Scorsese, along with co-director David Tedeschi, presented the footage: three sections totaling around 1 hour offering an idea of the scope and direction of the project. Based on the screened footage, the documentary will be a wide-ranging look at the big political and intellectual debates The New York Review of Books has fought in its pages since its first issue on February 1, 1963. The footage featured clips and interviews with some of the Review‘s most acclaimed contributors, including Susan Sonntag, Gore Vidal, Norman Mailer, James Baldwin, Joan Didion and Robert Greenberg.
“I’ve been reading The New York Review of Books since 1963, or trying to read it,” said Scorsese. “[From the start] it was different than any of the other magazines out there. It didn’t look like anything else on the shelf.”
NYROB editor Robert Silvers, publisher Rea Hederman and Greenberg attended the Berlinale screening and took part in a panel discussion afterward about the paper’s enduring legacy and impact on American political discussion and debate. Something Silvers was quick to downplay.
“The biggest mistake is to have any illusion that you will change anything,” said Silvers. “The greatest mistake is to think it will make some difference. … All you can hope for is to have something whose quality and insight is adequate.”
Despite that caveat, Scorsese and Tedeschi’s film puts the NYROB at the center of most of the big issues of the past five decades, from the wars in Vietnam and Iraq, to the revolution in Eastern Europe, to the woman’s movement and Occupy Wall Street.

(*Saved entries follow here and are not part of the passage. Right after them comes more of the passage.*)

Relaxed structures from a DFT study of Sn on Al's site at the prismatic stacking fault on (11-20) in AlN (P63mc)

They can include metastable forms and reference structures, such as a clean host or a free molecule. Learned potentials proposed many of the starting structures, and made any amorphous part.

A guest at one site (Al119N120Sn, charge +1), relaxed in r2SCAN:
240
Lattice="9.9579 0 0 0 10.7633 0 -2.4895 0 23.4933" pbc="T T T"
Sn 0.015 0.896 0.718
N 3.04 0.897 0.718
Al 4.964 0.897 0.718
N 7.922 0.897 0.718
N 0.589 4.47 0.718
Al 2.495 4.488 0.718
N 5.574 4.484 0.718
Al 7.469 4.485 0.718
Al 0.005 6.272 0.718
N 3.081 6.28 0.718
Al 4.983 6.28 0.718
N 8.065 6.276 0.718
N 0.64 9.729 0.718
Al 2.551 9.826 0.718
Al 7.414 9.823 0.718
N 5.532 9.858 0.718
Al 2.551 1.812 2.31
N 5.533 1.796 2.279
Al 7.414 1.814 2.313
Al -0.003 3.639 2.306
N 3.087 3.605 2.277
Al 4.98 3.606 2.279
N 8.059 3.584 2.275
N 0.596 7.149 2.282
Al 2.498 7.163 2.282
N 5.574 7.17 2.274
Al 7.471 7.165 2.278
Al -0.003 8.917 2.31
N 3.087 8.959 2.287
Al 4.98 8.957 2.29
N 8.059 8.97 2.268
N 0.641 1.857 2.391
N 3.088 0.892 3.845
N 8.06 0.902 3.824
N 0.599 4.494 3.849
Al 2.5 4.493 3.845
N 5.576 4.484 3.83
Al 7.472 4.49 3.842
N 3.089 6.281 3.834
Al 4.987 6.278 3.838
N 8.065 6.281 3.829
N 0.59 9.867 3.823
Al 2.496 9.863 3.84
N 5.576 9.864 3.828
Al 7.471 9.864 3.836
Al -0.002 0.892 3.896
Al 4.981 0.889 3.851
Al 0.006 6.278 3.851
N 0.6 1.795 5.41
Al 2.501 1.798 5.404
N 5.578 1.792 5.387
Al 7.474 1.8 5.399
Al 0.008 3.589 5.404
N 3.088 3.59 5.386
Al 4.988 3.586 5.392
N 8.067 3.591 5.385
N 0.6 7.178 5.389
Al 2.501 7.179 5.393
N 5.578 7.174 5.384
Al 7.476 7.18 5.391
Al 0.008 8.966 5.398
N 3.086 8.974 5.386
Al 4.987 8.966 5.392
N 8.068 8.975 5.381
N 3.092 0.905 6.943
Al 4.989 0.887 6.945
N 8.069 0.905 6.938
N 0.601 4.481 6.942
Al 2.5 4.497 6.943
N 5.58 4.478 6.936
Al 7.477 4.497 6.942
Al 0.01 6.271 6.944
N 3.09 6.287 6.937
Al 4.988 6.269 6.94
N 8.069 6.288 6.935
N 0.601 9.861 6.938
Al 2.5 9.877 6.943
N 5.579 9.859 6.935
Al 7.476 9.877 6.941
Al 0.008 0.887 6.959
N 0.611 1.788 8.495
Al 2.503 1.818 8.502
N 5.589 1.787 8.487
Al 7.48 1.818 8.499
Al 0.012 3.568 8.502
N 3.1 3.598 8.487
Al 4.991 3.567 8.497
N 8.079 3.598 8.485
N 0.611 7.169 8.487
Al 2.502 7.199 8.498
N 5.589 7.168 8.485
Al 7.48 7.199 8.496
Al 0.012 8.948 8.499
Al 4.991 8.948 8.497
N 3.1 8.979 8.486
N 8.079 8.979 8.484
Al 0.021 0.895 10.019
Al 5 0.894 10.015
N 3.105 0.96 10.014
N 8.083 0.96 10.012
N 0.615 4.425 10.014
N 5.594 4.424 10.011
Al 2.511 4.49 10.015
Al 7.489 4.49 10.014
Al 0.021 6.278 10.015
N 3.105 6.343 10.012
Al 5 6.277 10.014
N 8.083 6.343 10.011
N 0.615 9.805 10.013
N 5.594 9.804 10.011
Al 2.511 9.87 10.015
Al 7.489 9.869 10.013
Al 2.511 0.894 11.817
Al 7.489 0.894 11.815
N 0.616 0.959 11.816
N 5.594 0.96 11.814
N 3.105 4.424 11.814
N 8.084 4.424 11.813
Al 0.021 4.49 11.817
Al 5 4.489 11.815
N 0.615 6.343 11.815
Al 2.511 6.277 11.816
N 5.594 6.343 11.814
Al 7.49 6.278 11.815
N 3.105 9.804 11.815
N 8.084 9.804 11.813
Al 0.022 9.869 11.817
Al 5 9.869 11.816
Al 0.014 1.817 13.331
N 3.102 1.787 13.34
Al 4.993 1.817 13.331
N 8.081 1.787 13.337
N 0.612 3.597 13.34
Al 2.504 3.567 13.332
N 5.591 3.597 13.339
Al 7.483 3.567 13.33
Al 0.014 7.199 13.333
N 3.102 7.168 13.341
Al 4.993 7.199 13.332
N 8.081 7.169 13.339
Al 2.504 8.948 13.333
Al 7.483 8.948 13.331
N 0.613 8.978 13.34
N 5.591 8.979 13.34
N 0.604 0.905 14.886
Al 2.502 0.887 14.887
N 5.583 0.905 14.887
Al 7.48 0.888 14.882
Al 0.012 4.496 14.887
N 3.093 4.478 14.889
Al 4.991 4.496 14.887
N 8.072 4.479 14.885
N 0.604 6.287 14.888
Al 2.502 6.269 14.888
N 5.583 6.287 14.889
Al 7.481 6.27 14.886
Al 0.012 9.878 14.887
N 3.093 9.86 14.889
Al 4.991 9.877 14.888
N 8.072 9.86 14.887
Al 0.014 1.798 16.431
N 3.092 1.793 16.439
Al 4.991 1.798 16.433
N 8.072 1.794 16.431
N 0.603 3.591 16.439
Al 2.502 3.586 16.435
N 5.582 3.591 16.44
Al 7.481 3.587 16.431
Al 0.013 7.179 16.435
N 3.092 7.174 16.441
Al 4.991 7.179 16.436
N 8.071 7.175 16.438
N 0.603 8.972 16.439
Al 2.502 8.967 16.436
N 5.582 8.973 16.441
Al 7.481 8.967 16.433
N 0.602 0.897 17.988
Al 2.501 0.895 17.983
N 5.579 0.898 17.992
Al 7.478 0.896 17.968
N -1.888 4.488 17.987
Al 0.012 4.488 17.984
N 3.09 4.485 17.995
Al 4.989 4.488 17.985
N 0.601 6.28 17.993
Al 2.5 6.278 17.987
N 5.58 6.281 17.995
Al 7.479 6.28 17.983
N -1.889 9.868 17.992
Al 0.012 9.868 17.984
N 3.09 9.866 17.995
Al 4.988 9.868 17.986
N -1.89 1.797 19.521
Al 0.011 1.796 19.526
N 3.089 1.794 19.544
Al 4.984 1.798 19.531
N 0.598 3.587 19.545
Al 2.498 3.588 19.538
N 5.578 3.588 19.546
Al 7.477 3.591 19.526
N -1.89 7.18 19.542
Al 0.011 7.177 19.537
N 3.088 7.177 19.547
Al 4.986 7.177 19.539
N 0.597 8.971 19.545
Al 2.497 8.968 19.537
N 5.578 8.972 19.549
Al 7.476 8.968 19.531
Al 7.466 0.892 21.033
N 0.598 0.891 21.085
Al 2.491 0.89 21.079
N 5.571 0.9 21.105
N -1.891 4.495 21.081
Al 0.01 4.492 21.085
N 3.087 4.485 21.099
Al 4.983 4.489 21.087
N 0.6 6.28 21.096
Al 2.498 6.279 21.092
N 5.576 6.28 21.1
Al 7.474 6.279 21.078
N -1.899 9.867 21.106
Al 0.007 9.862 21.09
N 3.086 9.865 21.101
Al 4.982 9.863 21.093
N -1.849 1.858 22.539
Al 0.062 1.812 22.619
Al 4.925 1.814 22.616
Al 7.465 3.64 22.624
N -1.893 7.149 22.648
Al 0.009 7.163 22.647
Al 7.465 8.918 22.619
N 0.597 8.959 22.643
Al 2.49 8.958 22.639
N 3.043 1.796 22.651
N 0.597 3.605 22.653
Al 2.491 3.606 22.65
N 5.57 3.583 22.655
N 3.085 7.171 22.656
Al 4.981 7.165 22.652
N 5.57 8.97 22.662

A guest at one site (Al119N120Sn, charge +1), relaxed in r2SCAN:
240
Lattice="9.9579 0 0 0 10.7633 0 -2.4895 0 23.4933" pbc="T T T"
Al 0.001 0.885 0.738
N 3.081 0.898 0.715
N 8.066 0.887 0.734
N 0.554 4.487 0.726
Al 0.002 6.297 0.726
N 3.081 6.274 0.722
N 8.066 6.296 0.724
N 5.576 9.839 0.729
N 0.596 9.861 0.72
Al 2.492 9.856 0.725
Al 7.478 9.854 0.73
Al 4.976 0.845 0.757
Al 2.436 4.505 0.76
N 5.62 4.548 0.837
Al 7.531 4.503 0.757
Al 4.976 6.33 0.753
N 0.597 1.792 2.276
Al 2.493 1.791 2.283
N 5.569 1.795 2.271
Al 7.476 1.79 2.287
Al 0.002 3.581 2.297
N 3.082 3.592 2.271
Al 4.977 3.583 2.343
N 8.067 3.582 2.292
N 0.598 7.176 2.278
Al 2.494 7.18 2.289
N 5.578 7.185 2.296
Al 7.479 7.183 2.291
Al 0.009 8.97 2.285
N 3.087 8.971 2.277
Al 4.985 8.969 2.298
N 8.068 8.971 2.281
Al 0.008 0.895 3.839
N 3.089 0.9 3.827
Al 4.987 0.895 3.846
N 8.066 0.899 3.832
N 0.6 4.484 3.832
Al 2.495 4.489 3.846
Al 0.009 6.279 3.839
N 3.089 6.28 3.83
N 8.067 6.279 3.832
N 0.599 9.867 3.829
Al 2.497 9.869 3.838
N 5.579 9.871 3.834
Al 7.48 9.869 3.84
N 5.579 4.487 3.855
Al 7.48 4.487 3.851
Al 4.988 6.281 3.851
N 0.601 1.792 5.383
Al 2.5 1.797 5.39
N 5.58 1.794 5.386
Al 7.481 1.797 5.393
Al 0.012 3.585 5.394
N 3.09 3.59 5.386
Al 4.989 3.585 5.408
N 8.071 3.59 5.391
N 0.601 7.174 5.384
Al 2.5 7.181 5.391
N 5.581 7.177 5.39
Al 7.481 7.18 5.393
Al 0.012 8.968 5.39
N 3.091 8.974 5.383
Al 4.991 8.969 5.394
N 8.07 8.973 5.385
Al 0.011 0.887 6.939
N 3.092 0.906 6.935
Al 4.99 0.887 6.941
N 8.071 0.905 6.937
N 0.603 4.479 6.937
Al 2.5 4.497 6.941
N 5.583 4.48 6.945
Al 7.481 4.497 6.944
Al 0.012 6.27 6.939
N 3.092 6.287 6.936
Al 4.99 6.271 6.943
N 8.072 6.287 6.937
N 0.603 9.86 6.935
Al 2.501 9.878 6.938
N 5.582 9.861 6.938
Al 7.48 9.878 6.94
N 0.612 1.786 8.484
Al 2.503 1.817 8.494
N 5.591 1.787 8.486
Al 7.483 1.817 8.496
Al 0.014 3.566 8.496
N 3.102 3.597 8.485
Al 4.993 3.566 8.5
N 8.081 3.597 8.487
N 0.612 7.169 8.484
Al 2.503 7.2 8.494
N 5.591 7.17 8.487
Al 7.483 7.199 8.496
Al 0.014 8.949 8.494
Al 4.993 8.949 8.496
N 3.102 8.979 8.484
N 8.081 8.979 8.485
Al 0.022 0.895 10.011
Al 5.001 0.895 10.012
N 3.105 0.961 10.01
N 8.084 0.96 10.011
N 0.616 4.424 10.011
N 5.596 4.424 10.013
Al 2.511 4.49 10.01
Al 7.491 4.489 10.012
Al 0.022 6.277 10.011
N 3.105 6.343 10.01
Al 5.001 6.278 10.012
N 8.084 6.343 10.011
N 0.616 9.805 10.01
N 5.595 9.805 10.011
Al 2.511 9.87 10.01
Al 7.491 9.87 10.011
Al 2.511 0.895 11.811
Al 7.49 0.895 11.813
N 0.616 0.96 11.813
N 5.595 0.96 11.813
N 3.106 4.424 11.81
N 8.085 4.424 11.813
Al 0.022 4.489 11.812
Al 5.001 4.489 11.812
N 0.616 6.343 11.813
Al 2.511 6.277 11.811
N 5.595 6.343 11.813
Al 7.491 6.277 11.813
N 3.105 9.805 11.812
N 8.084 9.805 11.813
Al 0.022 9.87 11.812
Al 5.001 9.87 11.813
Al 0.014 1.817 13.329
N 3.102 1.787 13.337
Al 4.993 1.817 13.328
N 8.081 1.786 13.339
N 0.612 3.597 13.338
Al 2.503 3.566 13.323
N 5.592 3.597 13.337
Al 7.483 3.566 13.328
Al 0.014 7.199 13.329
N 3.102 7.17 13.336
Al 4.993 7.2 13.328
N 8.081 7.169 13.339
Al 2.504 8.949 13.328
Al 7.483 8.949 13.33
N 0.612 8.979 13.339
N 5.591 8.979 13.339
N 0.603 0.905 14.888
Al 2.501 0.887 14.882
N 5.582 0.905 14.887
Al 7.48 0.887 14.885
Al 0.011 4.497 14.882
N 3.093 4.48 14.878
Al 4.991 4.497 14.88
N 8.072 4.479 14.886
N 0.603 6.287 14.887
Al 2.501 6.271 14.88
N 5.582 6.287 14.887
Al 7.48 6.27 14.885
Al 0.011 9.878 14.885
N 3.093 9.861 14.886
Al 4.991 9.878 14.884
N 8.071 9.86 14.888
Al 0.01 1.797 16.433
N 3.091 1.794 16.437
Al 4.991 1.797 16.431
N 8.069 1.792 16.44
N 0.601 3.59 16.437
Al 2.5 3.585 16.415
N 5.582 3.59 16.433
Al 7.48 3.585 16.43
Al 0.011 7.181 16.432
N 3.091 7.177 16.433
Al 4.991 7.18 16.431
N 8.07 7.174 16.44
N 0.602 8.974 16.44
Al 2.501 8.969 16.43
N 5.581 8.973 16.439
Al 7.48 8.968 16.434
N 0.6 0.9 17.997
Al 2.498 0.895 17.978
N 5.576 0.899 17.992
Al 7.477 0.895 17.984
N -1.89 4.484 17.992
Al 0.006 4.489 17.977
N 3.09 4.487 17.968
Al 4.99 4.487 17.973
N 0.599 6.28 17.993
Al 2.498 6.281 17.972
N 5.578 6.279 17.992
Al 7.478 6.279 17.985
N -1.89 9.867 17.994
Al 0.008 9.869 17.985
N 3.09 9.871 17.989
Al 4.99 9.869 17.984
N -1.892 1.792 19.548
Al 0.003 1.791 19.54
Al 4.986 1.79 19.537
Al 2.488 3.583 19.48
N 5.578 3.582 19.532
Al 7.471 3.581 19.526
N -1.891 7.176 19.546
Al 0.004 7.18 19.534
N 3.089 7.185 19.527
Al 4.99 7.183 19.532
N 0.597 8.971 19.547
Al 2.495 8.969 19.525
N 5.579 8.971 19.543
Al 7.477 8.97 19.539
N 3.08 1.795 19.553
N 0.592 3.592 19.552
N 3.13 4.548 20.986
Al 2.487 0.845 21.066
N 0.591 0.897 21.109
N 5.576 0.887 21.09
Al 7.47 0.885 21.086
N -1.935 4.487 21.098
Al -0.054 4.505 21.064
Al 5.041 4.503 21.066
N 0.591 6.274 21.102
Al 2.487 6.33 21.07
N 5.577 6.296 21.1
Al 7.47 6.297 21.097
N 3.086 9.839 21.095
N -1.893 9.861 21.103
Al 0.003 9.856 21.099
Al 4.988 9.854 21.094
N 3.13 1.656 22.658
N -1.936 1.785 22.658
Al -0.054 1.75 22.658
Al 5.041 1.753 22.658
N 0.454 3.588 22.658
Sn 2.505 3.587 22.658
N 5.53 3.588 22.658
Al 7.454 3.587 22.658
N -1.894 7.175 22.658
Al 0.001 7.176 22.658
N 3.079 7.161 22.658
Al 4.985 7.178 22.658
N 0.597 8.966 22.658
Al 2.495 8.963 22.658
N 5.571 8.971 22.658
Al 7.473 8.971 22.658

Scorsese and Tedeschi have previously collaborated on the documentaries George Harrison: Living in the Material World (2011) and The Rolling Stones concert doc Shine a Light, which was the opening film of the 2008 Berlinale.
Silvers praised The Wolf of Wall Street director for poring over “some 15 thousand articles over 50 years” and “finding something meaningful in the muck of our work.”
Scorsese said he and Tedeschi have the basic structure of the film in place and hope to have the final cut finished by March or April.